Jaco, King of Metadata

March 2017

Jaco Swart's career includes stints in electronic design, user experience design, and digital marketing. He likes to mine for data, concoct impromptu diagrams, and advocate for useful content. He is one of the presenters at Collaborate2017 where his topic is – Web metadata for technical communicators. He caught up with Jim Costello to discuss what this means and why we should care.

Metadata – what is it, and why does it matter?

Metadata is used to describe the content of online pages, images, videos, and documents. It is ubiquitous online, but because it is not obvious and sometimes not even visible, it is only web marketers and developers that tend to think about it. They worry about it and obsess about it, but it is often not on the radar of the people who generate content and have a feeling for what the audience will be looking for. On the one hand, metadata tends to be underutilised or not used at all. On the other, it offers an opportunity to add value to the page and should be part of the general content creation process.

So who reads metadata?

There are a couple of audiences for metadata. Search engines use metadata when they try to understand what a page is about. The secondary audience is real people, because when Google presents a page with search results, it will often use metadata in the short descriptions that follow the page title and address. This means you should be writing metadata for real people, as opposed to stuffing it full of keywords and search phrases.

A more recent use of metadata is on social media networks. If a person wants to share a web page with friends on Facebook or Twitter, for example, the network's software will pull a photograph, description, and heading from that page. You can use metadata to control the information that is shared, but if it is missing, the social media network may well use content that you did not really want it to – something that can be both amusing and frustrating.

Once you understand the importance of metadata and start diving deeper, all sorts of little tricks become apparent. They are useful tricks, because they improve the way a web page is presented to the reader – before the reader even sees the page.

So metadata is a higher level of content, that is conscious of the audience, and is true to what is on the webpage?

Exactly, and because you need to be succinct, achieving that high level can be quite difficult. The easy method is to use the first paragraph or sentence, which works – sort of – if the introduction is a summary, but not if it is a narrative. Besides, a first sentence often doesn’t make sense if you remove it from the context of its page.

Settling for easy is just not good enough in this case. Not for metadata. If you are aware of the purpose of the audience, and also the purpose of the web page itself, and if you understand how metadata is used, you can craft it to be highly effective.

All sorts of possibilities exist with metadata, and they can be good or bad.

Do you have a favourite metadata tool?

A neat technique that I adopted some time ago, is to use a standalone document for every web page that you create. I use a simple Word template that includes fields for the actual words and pictures that will be visible on the web page, and also the various metadata fields that are used by Google and social media networks. I like to embed help text in the template that briefly explains how each metadata field will be used, how long the text should be for each, and what the optimal image dimensions are.

What would the average content writer know about metadata?

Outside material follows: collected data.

Within DFT (PBE), rhombohedral BiAlO<sub>3</sub> (R3m, No. 160) (-3% biaxial strain in the (0001) plane) is found to have a cell volume per atom of 10.9 Å3/atom.

trigonal CdCuO<sub>2</sub> (P3m1, No. 156) (+2.4% uniaxial strain along [0001]) was studied in DFT-LDA, where its mean density of states in a window of roughly ±0.2 eV centred on E<sub>F</sub> equals 0.726 states/eV per atom and its max. atomic spin moment m<sub>s</sub> equals 0.001 Bohr magnetons.

tetragonal TmNiIn<sub>3</sub>Al (I4mm, No. 107) was studied in DFT (PBE), where its enthalpy of formation equals -0.28 eV atom⁻¹.

Within DFT (PBEsol), cubic Cs3Sb (Fm-3m) (at 0.5 GPa) (remark: doubtful) is found to have an average electron effective mass of 0.27 m_e.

First-principles data

Ru(EtCp)2 adsorbed on bare Ir(111), molecular adsorption, coverage 0.98 nm⁻² by r²SCAN+rVV10 (remark: partly dissociated, with a bond stretched by over 18%; at best metastable, as a reacted form is lower in r2SCAN+rVV10) => shortest interfacial C-Ir bond, adsorbate C to substrate Ir 2.08 angstrom, largest adsorption-induced change in C-H bond length 0.253 angstrom, largest adsorption-induced change in Ru-C bond length 0.044 angstrom, maximum adsorption-induced C–C bond length change 0.040 angstrom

Calculated properties

Crystal	Case	Functional	Vacuum-referenced C 1s core-level binding energy calibrated against one experimental peak [eV]	ΔEB(C 1s) relative to C bound to 4 H in CH4(g) [eV]
gaseous 2,2,6,6-tetramethyl-3,5-heptanedione (enol) (Hthd)	C atom (bonded to O and 2 C; C-O 1.32 Å, C-C 1.37 to 1.51 Å), molecule in vacuo	HSE06 ΔSCF on r2SCAN+rVV10 geometries	292.37	1.52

First-principles data

* Ca2Ir [I4/mcm], (100) surface plane: PBE work function φ 2.5 eV
* CdTe with 25% MgTe, doped with 10^16.7 cm⁻³ Na and 10^17.4 cm⁻³ O, grown at 700 °C with anion share 0: VASP (PBEsol) acceptor ionization energy E_A 0.0892 eV
* Sc2CSe [P63/mmc]: r2SCAN mean atomic volume 16 Å³/atom
* LaCoNi [Imma]: r2SCAN mean atomic volume 16 Å³/atom
* ThRu2Ge2 [I4/mmm]: r2SCAN E_f -0.7 eV per atom
* Li5ReO6 [C2/m]: r2SCAN+rVV10 magnetization M 0.0 μ_B/atom
* Nd2O2Te [I4/mmm]: r2SCAN bulk modulus 78 GPa
* CsPd4Sb4 [P2/m]: r2SCAN+rVV10 theoretical density 5.96 g/cm3, signed distance to the hull of all other phases (positive above) 161 meV per atom, cohesive energy (E_coh) 3.64 eV per atom, electronic density of states at the Fermi level N(E_F) 0.30 per eV per atom
* ThSi2 [I41/amd]: r2SCAN mean atomic volume 21 Å³/atom [lab value: volume = 20.35 Å³/atom (diffraction)]
* SrAg2Si2 [I4/mmm], (103) surface plane: PBE specific surface energy 0.9 J m-2
* Pt5Ga [P-62m]: r2SCAN mean atomic volume 15 Å³/atom
* B33 HfNi [Cmcm]: r2SCAN E_f -0.5 eV per atom [lab value: formation enthalpy = -96.6 kJ/mol (298 K, direct synthesis calorimetry)]
* Sr2GaTaO6 [I4/m]: G₀W₀@r2SCAN minimum direct gap from r²SCAN-based G₀W₀ 6.32 eV, minimum direct gap minus fundamental gap from G0W0 on top of r2SCAN 0.00 eV
* Y2O2(CO3) [C2/c]: r2SCAN calculated bandgap energy 5.0 eV
* CsTa3Se6 [P-31m], (11-20) surface plane: PBE (remark: perhaps lowered by a distortion) specific surface energy 0.2 J m-2
* IrB3S3 [R3m]: r2SCAN mean atomic volume 12 Å³/atom
* NbOBr2F [Cmcm]: r2SCAN+rVV10 theoretical density 4.00 g/cm3, signed distance to the hull of all other phases (positive above) -11 meV per atom, cohesive energy (E_coh) 4.85 eV per atom
* Y2Rh2In [P4/mbm]: r2SCAN E_f -0.8 eV per atom
* La2Be3Si [P6/mmm]: r2SCAN mean atomic volume 20 Å³/atom
* Co2ZnGa [I4/mmm]: r2SCAN magnetization M 0.0 μ_B/atom
* MgGa2Se4 [I-4]: r2SCAN+rVV10 magnetization M 0.0 μ_B/atom
* Li13Al5GeO16 [P1]: a learned potential, on a structure that the potential relaxed and DFT didn't MLIP-relaxed volume (no DFT relaxation) 9.60 Å³/atom, energy of formation ΔE_f from a machine-learned interatomic potential at the geometry optimized with that potential rather than DFT -2.696 eV per atom, ΔE_MLIP vs. competing phases (MLIP-relaxed, not DFT-relaxed) 38 meV per atom
* CuAlO2, doped with 10^20.3 cm⁻³ Mg and 10^16 cm⁻³ Ag, grown at 1100 °C with anion share 1 and copper share 0.9: VASP (PBEsol with hybrid band edges) log10(compensating charge concentration [cm^-3]) 18.71, supersaturation Δμ -0.0367 eV
* CsInSiO4 [Imm2]: G₀W₀@r2SCAN calculated G₀W₀ quasiparticle band gap 5.64 eV
* Ge: germanium with 4 O and 1 Sn added, and 1 Ge removed, structure 1abbd4: r2SCAN E_rel (start = 0) -0.66 eV
* Pa2SbTe [Fm-3m], spin-unpolarized: r2SCAN+rVV10 theoretical density 11.62 g/cm3, cohesive energy (E_coh) 5.39 eV per atom, electronic density of states at the Fermi level N(E_F) 2.14 per eV per atom
* Sr3Ga2O5Se [P4/mmm]: r2SCAN mean atomic volume 15 Å³/atom
* LiCrGeO4 [P2/m]: r2SCAN+U theoretical density 5.23 g/cm3, signed distance to the hull of all other phases (positive above) 150 meV per atom [lab value: LiCrGeO4 (spinel, Fd-3m): density = 4.72 g/cm³ (X-ray density)]
* PbOF [P2/c], (010) surface plane: optB86b-vdW E_vac − E_VBM 7.5 eV
* YScAu2 [Fm-3m], compare: mixture: BEEF-vdW E_f (BEEF-vdW) -0.779 eV per atom, BEEF-vdW ensemble spread in E_form 0.157 eV per atom, spread of ΔE = E − E(competing-phase mixture) 17 meV per atom, proportion of ensemble members predicting it to be more stable than the competing-phase mixture 7 %
* YTa5Ru4 [P4/mmm], (001) surface: r2SCAN specific surface energy 1.5 J m-2
* Co Σ5(310) STGB with Ta segregation: PBE grain boundary energy 0.340 J m-2, grain-boundary segregation energy E_seg -1.12 eV per solute, embrittling energy -0.921 eV per solute, segregation energy of the least favorably bound solute -1.12 eV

First-principles data

Pb6S5Se (P-3m1) | HSE03 | computed lowest direct band-gap energy E_dir 0.729 eV
Ba2O3Sr (Immm) | DFT-PBEsol | computed lowest direct band-gap energy E_dir 2.024 eV
B4 MgSe, -4.5% (10-10) biaxial strain | hybrid DFT (HSE06) | computed lowest direct band-gap energy E_dir 3.565 eV | strain energy 23.00 meV per atom | ⟨σ∥⟩ (tension positive) -3.062 GPa; vs measured: unstrained MgSe (zinc blende, F-43m): band gap 4.05 eV (300 K)
AlInRaTe4 (I222), -1.2% uniaxial strain parallel to [100] | LMBJ | computed lowest direct band-gap energy E_dir 1.981 eV
BiO3Sc (R3c) | DD-RSH-CAM | computed lowest direct band-gap energy E_dir 5.161 eV
As2B3Sb (I-4m2), -2% (001) biaxial strain | hybrid DFT (HSE06) | computed lowest direct band-gap energy E_dir 1.677 eV
BeCd6SeTe6 (R3m) | r²SCAN0 | computed lowest direct band-gap energy E_dir 2.304 eV
NbO6SbSr (Cm) | DD-r²SCANH | computed lowest direct band-gap energy E_dir 5.946 eV
NbO4Rh (I4_1md) | DD-RSH-CAM+SOC | computed lowest direct band-gap energy E_dir 3.197 eV
BaBrSe (Immm) | hybrid DFT (HSE06) | computed lowest direct band-gap energy E_dir 2.818 eV
AlS (P63/mmc), at 6 GPa | r²SCAN+rVV10 | computed lowest direct band-gap energy E_dir 2.494 eV
montroydite (HgO), -1% (001) biaxial strain | GW (G₀W₀@r²SCAN) | computed lowest direct band-gap energy E_dir 3.080 eV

I think if they are new to it, perhaps not much, and that is okay. It may even be a good thing. I always try to explain to people that although this is the information that Google use to understand the page, we should write it for real people because ultimately a real person will be reading it. If you are new to metadata, I think the rule of thumb is to close your eyes and consider: What sort of summary or description will the reader find useful?

It’s fine to have good usability on a website, and content that satisfies information requirements, but these don’t necessarily make the web page useful. It may be a beautiful piece of content, but if it doesn’t answer the user’s question, it is sadly irrelevant. In a certain way, writing metadata is a litmus test for your understanding of what the page is really about.

So while being aware of metadata adds a whole level of complication to content development, it also simplifies the user experience, and that has got to be a good thing.

In conclusion, metadata is nothing new. As my library sciences wife likes to point out, we have had abstracts for as long as articles have been published. Metadata can almost be thought of as a plain-language abstract, one that helps the reader to decide whether the page will answer their questions. In short: is this piece of information worth following up?

Writing metadata for real people is probably the hardest aspect of web content writing to get right, but it is also the most rewarding.